Atom Solar-Tracker

Build & install a manually adjustable marine solar panel mount

We think of it as transom jewelry! 🙂

The typical locations and fixed mounting methods for installing solar panels on a sailboat means they seldom work efficiently because they are not pointed at the sun or are shaded by the rig. For ease of installation and cost, most panels are mounted flat and have no ability to be adjusted to point to the sun for maximum output. Since their output is reduced, a large solar array is needed to keep up with all the electrical loads on a modern cruising sailboat. This is particularly inefficient on a small boat with more limited space. For over 20 years I have used my own design of a fully adjustable pole mounted solar panel tracker on my boat and have built and installed many for other sailors.

The best location for a solar panel on a sailboat is high up and aft of the boom where shading is least. A pole mount accomplishes this like no other solution can. But there is a limit to how much solar a small boat can add to a pole mount. For this reason it is best to economize as much as possible on your energy consumption to match what you can easily generate. If two 50-watt panels on pole mounts is not enough for your needs then they can be supplemented with less efficient flexible panels added on top of a bimini or dodger or on the seahood forward of the dodger.

§ Try it
According to the text on the Atom Solar-Tracker, where is the best location for a solar panel on a sailboat?

§ Material supplied
Simulation summary

r2SCAN meta-GGA predicts that the (011) surface of Fe2Al3Si3 in P21/c (ending in Si over Si and Fe3Al4Si) has a surface energy of 1.70 J/m².
r2SCAN+U gives a (01-12)-oriented surface of SrMnF6 in R-3m, no. 166 (terminated by F over 2 F) a surface energy of 0.54 J/m².
r2SCAN+rVV10 gives a (0001)-oriented surface of Ba3P2S8 in P-3m1, no. 164 (terminated by Ba over 3 S) a surface energy of 0.44 J/m².
r2SCAN meta-GGA gives a (10-10)-oriented surface of Na2OsO4 in P-62m, no. 189 (terminated by O over O and NaOs) a surface energy of 0.49 J/m².
r2SCAN meta-GGA predicts that a (10-10)-oriented surface of Th7Ir3 in P6_3mc, no. 186 (terminated by Th over 2 Th) has a surface energy of 1.20 J/m².
r2SCAN+rVV10 predicts that a (010)-oriented surface of C2H6KN4O4P in Fdd2, no. 43 (terminated by H (out of NH) over NH (out of NH2), CO, O, H (out of NH2), NH, KP, N (out of NH) and NH2) has a surface energy of 0.38 J/m².
r2SCAN meta-GGA predicts that a (010)-oriented surface of MnFe3Al2 in Cmmm, no. 65 (terminated by FeAl over MnFe) has a surface energy of 1.78 J/m².
r2SCAN+rVV10 gives a (010)-oriented surface of Cu2SiTe3 in Imm2, no. 44 (terminated by CuTe over SiTe) a surface energy of 0.45 J/m².
r2SCAN meta-GGA gives the (001) surface of Sr2ScO3F in P4/nmm (ending in F over Sr) a surface energy of 0.57 J/m².
r2SCAN meta-GGA gives a (110)-oriented surface of TbPdGa2 in Cmcm, no. 63 (terminated by Tb over Pd) a surface energy of 1.47 J/m².
r2SCAN+rVV10 gives a (010)-oriented surface of γ-SeO2 in Pmc2_1, no. 26 (terminated by O over SeO (out of SeO3), 2 O (out of SeO3), Se, O, Se, 2 O and SeO) a surface energy of 0.54 J/m².
r2SCAN+rVV10 predicts that the (0001) surface of BaIn2P2 in P63/mmc (ending in half a plane of Ba over P) (remark: The ionisation energy lies outside the usual range, so it may be wrong) has a surface energy of 1.07 J/m².
r2SCAN meta-GGA predicts that a (111)-oriented surface of PdAl2 in Fm-3m, no. 225 (terminated by Al over Pd) has a surface energy of 1.25 J/m².
r2SCAN meta-GGA predicts that the (110) surface of YB6 in Pm-3m (ending in half a plane of YB2 over 2 B) has a surface energy of 1.65 J/m².
r2SCAN meta-GGA predicts that a (010)-oriented surface of Zr3RuO in Cmcm, no. 63 (terminated by half a plane of O over Zr) has a surface energy of 1.43 J/m².
r2SCAN meta-GGA predicts that a (100)-oriented surface of SrGa2O4 in P2_1/c, no. 14 (terminated by O over Sr) has a surface energy of 1.05 J/m².
r2SCAN meta-GGA predicts that the (011) surface of La3Au4Zn4 in Immm (ending in LaZn over Au) has a surface energy of 0.93 J/m².
r2SCAN meta-GGA gives a (001)-oriented surface of HoPdGa in Pnma, no. 62 (terminated by Ga over Pd) a surface energy of 1.60 J/m².
r2SCAN meta-GGA gives the (11-1) surface of KLiYF5 in P21/c (ending in 2 F over K) a surface energy of 0.40 J/m².
r2SCAN meta-GGA predicts that a (001)-oriented surface of Ca2B6O11 in P2_1/c, no. 14 (terminated by BO (out of BO2) over B, O (out of BO2), O, BO, BO, CaO2, 2 O, BO, Ca, BO, BO, Ca, BO, 2 O, CaO2, BO, BO, O and BO2) has a surface energy of 0.87 J/m².
r2SCAN+U gives a (110)-oriented surface of Sr2Mn2O5 in Pbam, no. 55 (terminated by MnO over Sr) a surface energy of 1.27 J/m².
r2SCAN+U predicts that a (10-1)-oriented surface of Sr2MnMoO6 in P2_1/c, no. 14 (terminated by O over O and O) has a surface energy of 1.00 J/m².
r2SCAN meta-GGA gives a (010)-oriented surface of BaPdSi2 in Pmmn, no. 59 (terminated by Si over BaPd) a surface energy of 0.97 J/m².
r2SCAN meta-GGA gives a (10-10)-oriented surface of MoAl5 in P6_322, no. 182 (terminated by half a plane of Al over MoAl3) a surface energy of 1.70 J/m².
r2SCAN meta-GGA predicts that a (101)-oriented surface of ErFe2Ge2 in I4/mmm, no. 139 (terminated by half a plane of Er over Fe) has a surface energy of 1.68 J/m².
r2SCAN meta-GGA gives a (01-12)-oriented surface of CaSn(BO3)2 in R-3, no. 148 (terminated by half a plane of O over B, O, half a plane of O and CaSn) a surface energy of 0.94 J/m².
r2SCAN+rVV10 predicts that a (100)-oriented surface of SrBi2Ta2O9 in Cmc2_1, no. 36 (terminated by O over Bi) has a surface energy of 0.29 J/m².
r2SCAN meta-GGA gives a (112)-oriented surface of ordered MnNi2Ga0.5Al0.5 in P4/mmm, no. 123 (terminated by Mn2Ni4GaAl over Mn2Ni4GaAl) a surface energy of 1.78 J/m².
r2SCAN meta-GGA gives a (010)-oriented surface of BaSnO2 in P2_1/c, no. 14 (terminated by BaSnO over O) a surface energy of 0.26 J/m².
r2SCAN meta-GGA predicts that a (107)-oriented surface of Co3Ni4 in I4/mmm, no. 139 (terminated by Co3Ni4 over Co3Ni4) has a surface energy of 2.23 J/m².
r2SCAN meta-GGA gives a (10-10)-oriented surface of Zr6FeZn2 in P-62m, no. 189 (terminated by Zr over Zn) a surface energy of 1.60 J/m².
r2SCAN+rVV10 predicts that a (10-10)-oriented surface of Zr2Te3 in R-3, no. 148 (terminated by Zr2Te3 over Zr2Te3) has a surface energy of 0.86 J/m².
wurtzite-kesterite Ag2ZnSiS4, +3% biaxial strain in the (010) plane
functional: LDA
energy relative to the unstrained cell: 12.22 meV/atom
mean in-plane stress, positive in tension: 3.283 GPa

Cr2AlB (space group P63/mmc), +0.8% uniaxial strain along [11-20]
functional: SevenNet-0 (machine-learned potential)
energy relative to the unstrained cell: 0.256 meV/atom
uniaxial stress, positive in tension: 0.938 GPa

CaF2 (space group Fm-3m), -1% uniaxial strain along [110]
functional: r²SCAN
energy relative to the unstrained cell: 0.438 meV/atom
uniaxial stress, positive in tension: -1.045 GPa

Li7TaO6 (space group R3), +1.2% biaxial strain in the (0001) plane
functional: PBEsol
energy relative to the unstrained cell: 1.433 meV/atom
mean in-plane stress, positive in tension: 2.052 GPa

Al2CO (space group R-3m), +1.5% biaxial strain in the (10-10) plane
functional: PET-OMat-S (machine-learned potential)
energy relative to the unstrained cell: 5.427 meV/atom
mean in-plane stress, positive in tension: 5.490 GPa

GeSi3 (space group P-4m2), -0.75% biaxial strain in the (001) plane
functional: GFN1-xTB (tight binding)
energy relative to the unstrained cell: 1.006 meV/atom
mean in-plane stress, positive in tension: -0.960 GPa

In2S3 (indium sulfide) (space group R-3c), -3% biaxial strain in the (11-20) plane, other dimensions held
functional: PBEsol
energy relative to the unstrained cell: 23.15 meV/atom
mean in-plane stress, positive in tension: -6.029 GPa

half-Heusler ZrPdSn, +2% biaxial strain in the (111) plane, other dimensions held
functional: r²SCAN
energy relative to the unstrained cell: 15.43 meV/atom
mean in-plane stress, positive in tension: 5.510 GPa

AlB2N3 (space group Imm2), -1% uniaxial strain along [010]
functional: r²SCAN
energy relative to the unstrained cell: 1.473 meV/atom
uniaxial stress, positive in tension: -6.191 GPa

GaB3Sb2As2 (space group Cm), +2% uniaxial strain along [010], other dimensions held
functional: PBEsol
energy relative to the unstrained cell: 2.980 meV/atom
uniaxial stress, positive in tension: 2.322 GPa

RbBrF2 (space group P6_3/mmc), +1% biaxial strain in the (0001) plane
functional: r²SCAN
energy relative to the unstrained cell: 0.307 meV/atom
mean in-plane stress, positive in tension: 0.182 GPa

Mg2H2O3 (space group P-3m1), -3% uniaxial strain along [11-20]
functional: vdW-DF-cx
energy relative to the unstrained cell: 4.743 meV/atom
uniaxial stress, positive in tension: -5.936 GPa

MgCd3SeTe3 (space group Pmm2), +2% uniaxial strain along [010], other dimensions held
functional: optPBE-vdW
energy relative to the unstrained cell: 2.197 meV/atom
uniaxial stress, positive in tension: 1.151 GPa

Zn2Hg2SeTe3 (space group P3m1), -2.4% biaxial strain in the (10-10) plane
functional: Stillinger-Weber (force field)
energy relative to the unstrained cell: 8.074 meV/atom
mean in-plane stress, positive in tension: -1.843 GPa

Pb3O4 (lead oxide) (space group Pbam), +1.5% biaxial strain in the (100) plane
functional: LDA
energy relative to the unstrained cell: 3.209 meV/atom
mean in-plane stress, positive in tension: 2.255 GPa

YGaCO (space group R-3m), -4.5% uniaxial strain along [1-100], other dimensions held
functional: CHGNet 0.3.0 (machine-learned potential)
energy relative to the unstrained cell: 18.32 meV/atom
uniaxial stress, positive in tension: -9.919 GPa

3R-WS2 (space group R3m), +1% uniaxial strain along [11-20]
functional: GFN1-xTB (tight binding)
remark: doubtful: it relaxed to a cell whose proportions differ from the given one's by over 8%
energy relative to the unstrained cell: 1.014 meV/atom
uniaxial stress, positive in tension: 1.897 GPa

Mg2AgGaTe4 (magnesium silver gallium telluride) (space group I-42m), +1.5% uniaxial strain along [001]
functional: TM
energy relative to the unstrained cell: 0.311 meV/atom
uniaxial stress, positive in tension: 0.277 GPa

RbTlCuAuI4 (space group C2), +1% uniaxial strain along [100], other dimensions held
functional: PET-OMat-S (machine-learned potential)
energy relative to the unstrained cell: 0.206 meV/atom
uniaxial stress, positive in tension: 0.147 GPa

alpha-AgGaO2 (space group R-3m), -3% uniaxial strain along [1-100]
functional: BEEF-vdW
energy relative to the unstrained cell: 7.051 meV/atom
uniaxial stress, positive in tension: -5.792 GPa

HgHfCl6 (mercury hafnium chloride) (space group R-3), +1.5% uniaxial strain along [0001]
functional: PET-OMat-S (machine-learned potential)
energy relative to the unstrained cell: 0.575 meV/atom
uniaxial stress, positive in tension: 0.447 GPa

Hg4ZnSe2Te3 (space group Imm2), +4.5% shear strain between [001] and [010]
functional: rev-vdW-DF2
energy relative to the unstrained cell: 3.627 meV/atom
shear stress: 0.798 GPa

Ga3Al2PAs4 (space group R3m), -0.8% uniaxial strain along [11-20]
functional: r²SCAN
energy relative to the unstrained cell: 0.565 meV/atom
uniaxial stress, positive in tension: -1.020 GPa

CdSnAs2 (space group P-4m2), +1.2% biaxial strain in the (001) plane
functional: PET-OMat-S (machine-learned potential)
energy relative to the unstrained cell: 1.275 meV/atom
mean in-plane stress, positive in tension: 0.546 GPa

§ Output for this task
High up and aft of the boom, where shading is least.